• near anode region
• hollow cathode
• Hall effect thruster
• coupling voltage
• coupling
• anode sheath
• plasma sheath

In the present work a study of the plasma behaviour at the extremity of the accelerating channel of an Hall effect thruster, namely the near anode region and the region in which the plasma exiting the discharge chamber couples with that generated in the cathode, was carried out. The aim of this study was to provide physically representative boundary conditions for a preexisting first order model of the thruster channel with 2D magnetic coordinates, and to investigate their influence on the plasma flow in these devices.

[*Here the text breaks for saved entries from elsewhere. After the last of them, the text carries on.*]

Relaxed structures: NiAgAl2

In NiAgAl2, one Ni atom in 8 was replaced by Fe, Co or Pt. All runs used one cell of 32 atoms, in which the atoms and the lattice relaxed.

NiAgAl2 (P4/mmm), relaxed in r2SCAN:
{"group": "P4/mmm", "cell": {"a": 2.886, "c": 6.683}, "sites": [["Ag", "1b", 0, 0, 0.5], ["Al", "2h", 0.5, 0.5, 0.2101], ["Ni", "1a", 0, 0, 0]]}

NiAgAl2 (P4/mmm), relaxed in PBEsol:
{"group": "P4/mmm", "cell": {"a": 2.883, "c": 6.635}, "sites": [["Ag", "1b", 0, 0, 0.5], ["Al", "2h", 0.5, 0.5, 0.2121], ["Ni", "1a", 0, 0, 0]]}

NiAgAl2 (P4/mmm), relaxed in r2SCAN+rVV10:
{"group": "P4/mmm", "cell": {"a": 2.88, "c": 6.65}, "sites": [["Ag", "1b", 0, 0, 0.5], ["Al", "2h", 0.5, 0.5, 0.2109], ["Ni", "1a", 0, 0, 0]]}

NiAgAl2 (P4/mmm), relaxed in HSE06:
{"group": "P4/mmm", "cell": {"a": 2.909, "c": 6.629}, "sites": [["Ag", "1b", 0, 0, 0.5], ["Al", "2h", 0.5, 0.5, 0.2088], ["Ni", "1a", 0, 0, 0]]}

Fe substituting for Ni in NiAgAl2 (P4/mmm), 1 in 8, spin-polarized, relaxed in r2SCAN:
{"group": "I4/mmm", "cell": {"a": 8.2, "c": 13.271}, "sites": [["Ag", "4d", 0, 0.5, 0.25], ["Ag", "4e", 0, 0, 0.2459], ["Ag", "8f", 0.25, 0.25, 0.25], ["Al", "16n", 0, 0.2491, 0.3942], ["Al", "16n", 0, 0.2511, 0.1046], ["Fe", "2a", 0, 0, 0], ["Ni", "2b", 0, 0, 0.5], ["Ni", "4c", 0, 0.5, 0], ["Ni", "8h", 0.2491, 0.2491, 0.5]]}

Fe substituting for Ni in NiAgAl2 (P4/mmm), 1 in 8, spin-polarized, relaxed in PBEsol:
{"group": "I4/mmm", "cell": {"a": 8.11, "c": 13.413}, "sites": [["Ag", "4d", 0, 0.5, 0.25], ["Ag", "4e", 0, 0, 0.2469], ["Ag", "8f", 0.25, 0.25, 0.25], ["Al", "16n", 0, 0.2491, 0.1049], ["Al", "16n", 0, 0.2493, 0.3938], ["Fe", "2a", 0, 0, 0], ["Ni", "2b", 0, 0, 0.5], ["Ni", "4c", 0, 0.5, 0], ["Ni", "8h", 0.2487, 0.2487, 0]]}

Fe substituting for Ni in NiAgAl2 (P4/mmm), 1 in 8, spin-polarized, relaxed in r2SCAN+rVV10:
{"group": "I4/mmm", "cell": {"a": 8.19, "c": 13.183}, "sites": [["Ag", "4d", 0, 0.5, 0.25], ["Ag", "4e", 0, 0, 0.2461], ["Ag", "8f", 0.25, 0.25, 0.25], ["Al", "16n", 0, 0.2492, 0.3938], ["Al", "16n", 0, 0.251, 0.105], ["Fe", "2a", 0, 0, 0], ["Ni", "2b", 0, 0, 0.5], ["Ni", "4c", 0, 0.5, 0], ["Ni", "8h", 0.2492, 0.2492, 0.5]]}

Fe substituting for Ni in NiAgAl2 (P4/mmm), 1 in 8, spin-polarized, relaxed in HSE06:
{"group": "I4/mmm", "cell": {"a": 8.257, "c": 13.211}, "sites": [["Ag", "4d", 0, 0.5, 0.25], ["Ag", "4e", 0, 0, 0.2463], ["Ag", "8f", 0.25, 0.25, 0.25], ["Al", "16n", 0, 0.2489, 0.3949], ["Al", "16n", 0, 0.2517, 0.1041], ["Fe", "2a", 0, 0, 0], ["Ni", "2b", 0, 0, 0.5], ["Ni", "4c", 0, 0.5, 0], ["Ni", "8h", 0.2488, 0.2488, 0.5]]}

Co substituting for Ni in NiAgAl2 (P4/mmm), 1 in 8, relaxed in r2SCAN:
{"group": "I4/mmm", "cell": {"a": 8.131, "c": 13.456}, "sites": [["Ag", "4d", 0, 0.5, 0.25], ["Ag", "4e", 0, 0, 0.2492], ["Ag", "8f", 0.25, 0.25, 0.25], ["Al", "16n", 0, 0.2488, 0.1043], ["Al", "16n", 0, 0.2499, 0.3949], ["Co", "2a", 0, 0, 0], ["Ni", "2b", 0, 0, 0.5], ["Ni", "4c", 0, 0.5, 0], ["Ni", "8h", 0.2493, 0.2493, 0]]}

Co substituting for Ni in NiAgAl2 (P4/mmm), 1 in 8, relaxed in PBEsol:
{"group": "I4/mmm", "cell": {"a": 8.127, "c": 13.347}, "sites": [["Ag", "4d", 0, 0.5, 0.25], ["Ag", "4e", 0, 0, 0.2491], ["Ag", "8f", 0.25, 0.25, 0.25], ["Al", "16n", 0, 0.2486, 0.1052], ["Al", "16n", 0, 0.25, 0.3938], ["Co", "2a", 0, 0, 0], ["Ni", "2b", 0, 0, 0.5], ["Ni", "4c", 0, 0.5, 0], ["Ni", "8h", 0.2497, 0.2497, 0]]}

Co substituting for Ni in NiAgAl2 (P4/mmm), 1 in 8, relaxed in r2SCAN+rVV10:
{"group": "I4/mmm", "cell": {"a": 8.116, "c": 13.386}, "sites": [["Ag", "4d", 0, 0.5, 0.25], ["Ag", "4e", 0, 0, 0.2492], ["Ag", "8f", 0.25, 0.25, 0.25], ["Al", "16n", 0, 0.2488, 0.1047], ["Al", "16n", 0, 0.2499, 0.3945], ["Co", "2a", 0, 0, 0], ["Ni", "2b", 0, 0, 0.5], ["Ni", "4c", 0, 0.5, 0], ["Ni", "8h", 0.2492, 0.2492, 0]]}

Co substituting for Ni in NiAgAl2 (P4/mmm), 1 in 8, relaxed in HSE06:
{"group": "I4/mmm", "cell": {"a": 8.153, "c": 13.486}, "sites": [["Ag", "4d", 0, 0.5, 0.25], ["Ag", "4e", 0, 0, 0.25], ["Ag", "8f", 0.25, 0.25, 0.25], ["Al", "16n", 0, 0.2483, 0.1035], ["Al", "16n", 0, 0.2501, 0.3959], ["Co", "2a", 0, 0, 0], ["Ni", "2b", 0, 0, 0.5], ["Ni", "4c", 0, 0.5, 0], ["Ni", "8h", 0.2483, 0.2483, 0]]}

Pt substituting for Ni in NiAgAl2 (P4/mmm), 1 in 8, relaxed in r2SCAN:
{"group": "I4/mmm", "cell": {"a": 8.223, "c": 13.355}, "sites": [["Ag", "4d", 0, 0.5, 0.25], ["Ag", "4e", 0, 0, 0.2519], ["Ag", "8f", 0.25, 0.25, 0.25], ["Al", "16n", 0, 0.2493, 0.3953], ["Al", "16n", 0, 0.2576, 0.108], ["Ni", "2b", 0, 0, 0.5], ["Ni", "4c", 0, 0.5, 0], ["Ni", "8h", 0.2488, 0.2488, 0.5], ["Pt", "2a", 0, 0, 0]]}

Pt substituting for Ni in NiAgAl2 (P4/mmm), 1 in 8, relaxed in PBEsol:
{"group": "I4/mmm", "cell": {"a": 8.212, "c": 13.259}, "sites": [["Ag", "4d", 0, 0.5, 0.25], ["Ag", "4e", 0, 0, 0.2516], ["Ag", "8f", 0.25, 0.25, 0.25], ["Al", "16n", 0, 0.2493, 0.3943], ["Al", "16n", 0, 0.2575, 0.1091], ["Ni", "2b", 0, 0, 0.5], ["Ni", "4c", 0, 0.5, 0], ["Ni", "8h", 0.2491, 0.2491, 0.5], ["Pt", "2a", 0, 0, 0]]}

Pt substituting for Ni in NiAgAl2 (P4/mmm), 1 in 8, relaxed in r2SCAN+rVV10:
{"group": "I4/mmm", "cell": {"a": 8.207, "c": 13.284}, "sites": [["Ag", "4d", 0, 0.5, 0.25], ["Ag", "4e", 0, 0, 0.2517], ["Ag", "8f", 0.25, 0.25, 0.25], ["Al", "16n", 0, 0.2493, 0.3949], ["Al", "16n", 0, 0.2576, 0.1084], ["Ni", "2b", 0, 0, 0.5], ["Ni", "4c", 0, 0.5, 0], ["Ni", "8h", 0.2489, 0.2489, 0.5], ["Pt", "2a", 0, 0, 0]]}

Pt substituting for Ni in NiAgAl2 (P4/mmm), 1 in 8, relaxed in HSE06:
{"group": "I4/mmm", "cell": {"a": 8.272, "c": 13.301}, "sites": [["Ag", "4d", 0, 0.5, 0.25], ["Ag", "4e", 0, 0, 0.2516], ["Ag", "8f", 0.25, 0.25, 0.25], ["Al", "16n", 0, 0.2495, 0.3959], ["Al", "16n", 0, 0.2578, 0.107], ["Ni", "2b", 0, 0, 0.5], ["Ni", "4c", 0, 0.5, 0], ["Ni", "8h", 0.2486, 0.2486, 0.5], ["Pt", "2a", 0, 0, 0]]}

In order to provide a suitable boundary condition for the near anode region a complete research on the problem of plasma sheath formation was performed, and an original sheath model which takes into account the effect of the electrons transmitted to the wall was developed. The potential of the plasma in front of the anode is given by the sum of the discharge voltage plus the sheath potential fall, which is calculated as a function of the plasma parameters at the extremity of the integration domain. A modified Bohm condition for the ion velocities at the anode, which depends on the total sheath potential fall, was also determined. Simulations of the plasma flow for a real thruster configuration (SITAEL HT-5k) were performed using the new anode boundary condition and the thruster channel model; the results have been presented as a function of the thruster operating conditions. For the simulated operative points, the classic sheath theory provides sufficiently accurate results in terms of total potential fall. However, the new sheath model is able to better describe situations in which the anode sheath tends to vanish, whose existence has been experimentally verified.

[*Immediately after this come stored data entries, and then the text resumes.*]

Relaxed structures: Ta2Ru3In

In Ta2Ru3In, every Ta atom was replaced by Ti, Zr or Nb. Each began in the structure of Ta2Ru3In, and the atoms and the lattice relaxed within its symmetry.

Ta2Ru3In (P4/mmm), relaxed in TM (VASP):
{"group": "P4/mmm", "cell": {"a": 3.177, "c": 9.449}, "sites": [["In", "1b", 0, 0, 0.5], ["Ru", "1c", 0.5, 0.5, 0], ["Ru", "2h", 0.5, 0.5, 0.32], ["Ta", "2g", 0, 0, 0.1654]]}

Ta2Ru3In (P4/mmm), relaxed in r2SCAN+rVV10 (our DFT code):
{"group": "P4/mmm", "cell": {"a": 3.172, "c": 9.435}, "sites": [["In", "1b", 0, 0, 0.5], ["Ru", "1c", 0.5, 0.5, 0], ["Ru", "2h", 0.5, 0.5, 0.3192], ["Ta", "2g", 0, 0, 0.1654]]}

Ta2Ru3In (P4/mmm), relaxed in HSE06 (our DFT code):
{"group": "P4/mmm", "cell": {"a": 3.165, "c": 9.466}, "sites": [["In", "1b", 0, 0, 0.5], ["Ru", "1c", 0.5, 0.5, 0], ["Ru", "2h", 0.5, 0.5, 0.319], ["Ta", "2g", 0, 0, 0.1651]]}

Ta2Ru3In (P4/mmm), relaxed in HISS+SOC (our DFT code):
{"group": "P4/mmm", "cell": {"a": 3.148, "c": 9.466}, "sites": [["In", "1b", 0, 0, 0.5], ["Ru", "1c", 0.5, 0.5, 0], ["Ru", "2h", 0.5, 0.5, 0.3201], ["Ta", "2g", 0, 0, 0.1663]]}

Ti2Ru3In (P4/mmm), relaxed in PBEsol (our DFT code):
{"group": "P4/mmm", "cell": {"a": 3.079, "c": 9.38}, "sites": [["In", "1b", 0, 0, 0.5], ["Ru", "1c", 0.5, 0.5, 0], ["Ru", "2h", 0.5, 0.5, 0.3143], ["Ti", "2g", 0, 0, 0.1641]]}

Ti2Ru3In (P4/mmm), relaxed in r2SCAN+rVV10 (our DFT code):
{"group": "P4/mmm", "cell": {"a": 3.088, "c": 9.405}, "sites": [["In", "1b", 0, 0, 0.5], ["Ru", "1c", 0.5, 0.5, 0], ["Ru", "2h", 0.5, 0.5, 0.3151], ["Ti", "2g", 0, 0, 0.1643]]}

Ti2Ru3In (P4/mmm), relaxed in HSE06 (our DFT code):
{"group": "P4/mmm", "cell": {"a": 3.078, "c": 9.455}, "sites": [["In", "1b", 0, 0, 0.5], ["Ru", "1c", 0.5, 0.5, 0], ["Ru", "2h", 0.5, 0.5, 0.3135], ["Ti", "2g", 0, 0, 0.1637]]}

Ti2Ru3In (P4/mmm), relaxed in HISS+SOC (our DFT code):
{"group": "P4/mmm", "cell": {"a": 3.069, "c": 9.423}, "sites": [["In", "1b", 0, 0, 0.5], ["Ru", "1c", 0.5, 0.5, 0], ["Ru", "2h", 0.5, 0.5, 0.3139], ["Ti", "2g", 0, 0, 0.1636]]}

Zr2Ru3In (P4/mmm), relaxed in TM (VASP):
{"group": "P4/mmm", "cell": {"a": 3.249, "c": 9.597}, "sites": [["In", "1b", 0, 0, 0.5], ["Ru", "1c", 0.5, 0.5, 0], ["Ru", "2h", 0.5, 0.5, 0.3307], ["Zr", "2g", 0, 0, 0.1717]]}

Zr2Ru3In (P4/mmm), relaxed in r2SCAN+rVV10 (our DFT code):
{"group": "P4/mmm", "cell": {"a": 3.246, "c": 9.596}, "sites": [["In", "1b", 0, 0, 0.5], ["Ru", "1c", 0.5, 0.5, 0], ["Ru", "2h", 0.5, 0.5, 0.3304], ["Zr", "2g", 0, 0, 0.172]]}

Zr2Ru3In (P4/mmm), relaxed in HISS+SOC (our DFT code):
{"group": "P4/mmm", "cell": {"a": 3.237, "c": 9.596}, "sites": [["In", "1b", 0, 0, 0.5], ["Ru", "1c", 0.5, 0.5, 0], ["Ru", "2h", 0.5, 0.5, 0.3296], ["Zr", "2g", 0, 0, 0.1717]]}

Nb2Ru3In (P4/mmm), relaxed in r2SCAN+rVV10 (our DFT code):
{"group": "P4/mmm", "cell": {"a": 3.176, "c": 9.442}, "sites": [["In", "1b", 0, 0, 0.5], ["Nb", "2g", 0, 0, 0.1656], ["Ru", "1c", 0.5, 0.5, 0], ["Ru", "2h", 0.5, 0.5, 0.3198]]}

Nb2Ru3In (P4/mmm), relaxed in HSE06 (our DFT code):
{"group": "P4/mmm", "cell": {"a": 3.157, "c": 9.493}, "sites": [["In", "1b", 0, 0, 0.5], ["Nb", "2g", 0, 0, 0.1661], ["Ru", "1c", 0.5, 0.5, 0], ["Ru", "2h", 0.5, 0.5, 0.319]]}

Nb2Ru3In (P4/mmm), relaxed in HISS+SOC (our DFT code):
{"group": "P4/mmm", "cell": {"a": 3.147, "c": 9.479}, "sites": [["In", "1b", 0, 0, 0.5], ["Nb", "2g", 0, 0, 0.1671], ["Ru", "1c", 0.5, 0.5, 0], ["Ru", "2h", 0.5, 0.5, 0.32]]}

Zr2Ru3In (P4/mmm), held on the lattice of Ta2Ru3In, relaxed in r2SCAN (our DFT code):
{"group": "P4/mmm", "cell": {"a": 3.18, "c": 9.474}, "sites": [["In", "1b", 0, 0, 0.5], ["Ru", "1c", 0.5, 0.5, 0], ["Ru", "2h", 0.5, 0.5, 0.3308], ["Zr", "2g", 0, 0, 0.1719]]}

Zr2Ru3In (P4/mmm), held on the lattice of Ta2Ru3In, relaxed in PBEsol (our DFT code):
{"group": "P4/mmm", "cell": {"a": 3.168, "c": 9.412}, "sites": [["In", "1b", 0, 0, 0.5], ["Ru", "1c", 0.5, 0.5, 0], ["Ru", "2h", 0.5, 0.5, 0.3305], ["Zr", "2g", 0, 0, 0.1717]]}

Zr2Ru3In (P4/mmm), held on the lattice of Ta2Ru3In, relaxed in r2SCAN+rVV10 (our DFT code):
{"group": "P4/mmm", "cell": {"a": 3.172, "c": 9.434}, "sites": [["In", "1b", 0, 0, 0.5], ["Ru", "1c", 0.5, 0.5, 0], ["Ru", "2h", 0.5, 0.5, 0.3312], ["Zr", "2g", 0, 0, 0.172]]}

Zr2Ru3In (P4/mmm), held on the lattice of Ta2Ru3In, relaxed in HSE06 (our DFT code):
{"group": "P4/mmm", "cell": {"a": 3.165, "c": 9.466}, "sites": [["In", "1b", 0, 0, 0.5], ["Ru", "1c", 0.5, 0.5, 0], ["Ru", "2h", 0.5, 0.5, 0.3305], ["Zr", "2g", 0, 0, 0.1718]]}

Zr2Ru3In (P4/mmm), held on the lattice of Ta2Ru3In, relaxed in HISS+SOC (our DFT code):
{"group": "P4/mmm", "cell": {"a": 3.148, "c": 9.464}, "sites": [["In", "1b", 0, 0, 0.5], ["Ru", "1c", 0.5, 0.5, 0], ["Ru", "2h", 0.5, 0.5, 0.3308], ["Zr", "2g", 0, 0, 0.1718]]}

The second part of this thesis represents a first tentative to provide an estimation of the coupling voltage, which is defined as the voltage difference between the cathode common and the thruster beam plasma potential, as a function of the thruster operating condition. Due to its extreme complexity, the problem has been simplified approximating the coupling voltage with the potential difference between the cathode insert and the cathode far plume, during stand-alone operations. A reduced order model for the cathode interior has been used to obtain an approximated value of the plasma parameters at the orifice exit, then the solution has been used as boundary condition for a simplified 1-D fluid model of the cathode plume. The results obtained agree only in part with the experimental data available in literature. This is probably due to the fact that the model used is not able to describe the fundamental kinetic effects and instabilities in the cathode plume, besides the 2-D nature of the problem.
Finally, the two boundary conditions derived for the near anode and cathode regions have been coupled with the thruster channel model in order to simulate several operating conditions of the HT-5k Hall Thruster. The influence of the modifications made on the plasma profiles inside the channel have been analyzed, and the performance calculated before and after the implementation of the new conditions have been compared, together with the experimental data. The results, reported in terms of integral performances, showed a general improvement of a few percent in the model predictions. In particular the predicted performance are, on average, closer to the experimental data and the absolute error is always lower than 10% with respect to the measured parameter, while the predictions of the original code could differ also of 20%.
In conclusion, the objectives that were stated at the beginning of the work were fulfilled, and the baseline model was improved with physically representative descriptions of the anode and cathode regions. This upgraded model has proved effective in recreating the experimental performance and can be used to gather additional insight in the physics and operation of Hall thrusters.